One player who might be concerned about Rashford's goalscoring is Manchester City forward Raheem Sterling, who was unable to play for England due to a back injury. At the World Cup it was Sterling who England manager Gareth Southgate picked to start alongside Kane and the forward was criticised for his failure to score despite a number of attempts. While his excellent movement meant he was most often the man getting on the end of chances his finishing let him down and a number of opportunities were lost.
During the World Cup, Manchester Evening News writer Stuart Brennan argued that anyone advocating for dropping Sterling to make way for Rashford needed to "give their heads a wobble". Brennan admitted that Sterling's excellent goalscoring form at his club has not carried over to international level but insisted that he was playing a different role, there to pull defenders out of position and make space for others.
That may be true but England are lacking consistent goalscorers besides Kane and the Spurs striker cannot do it all by himself. The other man in the strike partnership has to shoulder a goalscoring burden.
Writing for the Daily Telegraph, Jason Burt argued that in future England games Rashford should be starting alongside Kane rather than being considered the backup striker who could come off the bench.
Neither Rashford nor Sterling have the best goalscoring record for England. Sterling has only scored twice in 44 appearances for the Three Lions, both goals coming during Euro 2016 qualification. Rashford's rate of five goals in 27 appearances is better but still not spectacular.

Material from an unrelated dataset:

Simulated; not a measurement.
{"formula": "YAgAl", "space_group": "Pnma", "property": "orbital make-up of the electronic states", "method": {"name": "r²SCAN, with Löwdin's projections of the states", "program": "our DFT code", "known_error": "In our tests on 61 crystals, our DFT code and VASP agreed within 0.05 eV on a centre and 1 point on a share nine times in ten, but another choice of orbitals often changes a share by 10 to 60% of itself, and typically moves a centre by 0.1 eV, or by 0.3 for an early metal's d and 0.7 for a metal's p."}, "notes": ["Our DFT code projects the states on free atoms' orbitals, made orthogonal by Löwdin's method, and our own script averages over energy, so counts and shares are approximate.", "A shell's centre is the mean energy of the middle 80% of its filled states, over all its element's atoms, and its marks are the means around their 10% and 90% points. Its count includes its share of the bonds, so a formally empty shell has one too.", "Energies are from the Fermi level, and states are counted down to −12 eV, or −17 for Y 4d and Al 3p. A shell may have gaps between its marks, so its centre is a mean and needn't be a level. Weight in a distant band can pull a mark far out, and the centre too.", "Densities of states are of both spins, and are converged to about 5%, except beside narrow peaks and in dips. Those at the Fermi level are averaged over about 0.1 eV, so beside a steep edge they take in its tail.", "The rest of the states lies in shells that aren't named, such as most elements' outer s, or in no orbital, as between the atoms. Most metals' empty p shells aren't projected on, so their neighbours' counts and shares take in part of that weight.", "The d shell of Y is wide enough to take in part of the neighbours' states, so its weight in the filled states and at the Fermi level can be too high."], "caution": "The crystal's structure or ground state is in some doubt; see the notes after the results.", "values": {"filled_shells": {"Y 4d": {"electrons_per_atom": 2.0, "centre_eV": -2.05, "lower_mark_eV": -5.8, "upper_mark_eV": -0.2}, "Ag 4d": {"electrons_per_atom": 9.7, "centre_eV": -5.43, "lower_mark_eV": -6.0, "upper_mark_eV": -4.7}, "Al 3p": {"electrons_per_atom": 2.6, "centre_eV": -2.09, "lower_mark_eV": -5.5, "upper_mark_eV": -0.4}}, "states_at_the_fermi_level_per_eV_per_atom": 0.51, "mean_states_per_eV_per_atom_in_ranges_from_the_fermi_level": {"−1.5 to 0 eV": 0.62, "−0.3 to 0 eV": 0.59, "0 to 0.3 eV": 0.47, "0 to 1.5 eV": 0.54}, "shares_at_the_fermi_level_percent": {"Y 4d": 53, "Al 3p": 33, "Ag 4d": 5, "the rest": 10}, "states_at_the_fermi_level_per_eV_per_atom_of_its_element": {"Y 4d": 0.81, "Ag 4d": 0.074, "Al 3p": 0.51}}, "structure": {"cell": {"a": 7.22, "b": 4.561, "c": 7.816}, "sites": [["Y", "4c", 0.0051, 0.25, 0.2094], ["Ag", "4c", 0.2955, 0.25, 0.9143], ["Al", "4c", 0.1939, 0.25, 0.5844]], "relaxed_in": "r²SCAN", "starting_structure": "a calculated one from the Alexandria database"}, "ground_state": {"method": "r²SCAN", "program": "our DFT code", "energy_above_hull_meV_per_atom": 19, "magnetic_order": "none"}, "notes_on_the_results": {"notes": ["Within 1.5 eV of the Fermi level the density of states, per eV and atom and averaged over about 0.1 eV, is highest (0.96) at +0.60 eV. It stays above half of that from +0.38 to +0.97 eV. Within 1.5 eV of the Fermi level it is lowest (0.36) at +1.30 eV.", "The remaining notes are on the crystal's structure and ground state.", "The crystal lies 19 meV per atom above another structure of this formula, one built by analogy with a form of CeAgGa, in space group Imm2."]}, "run_times": {"this_property": ["Our DFT code, r²SCAN single point with density of states (12 atoms, 200 k-points, 1,215-point k-mesh for the density of states): 21 s on 16 vCPUs (AMD EPYC)."]}}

Both are young players who have endured some of England's toughest times in recent years and they each contribute a lot to an attack. If there was space for both of them to play alongside Kane then that might be the best solution, but that would mean other players elsewhere on the pitch would have to miss out.
In England's current 3-5-2 formation there is only room for one player to partner Kane and a change to the shape of the team would likely mean dropping someone from midfield. Southgate has recently played Dele Alli and Jesse Lingard in midfield when both would likely prefer to be further up the pitch. One of them would be the most likely candidate for being dropped if Rashford and Sterling are going to play together. There are no easy decisions for Southgate here.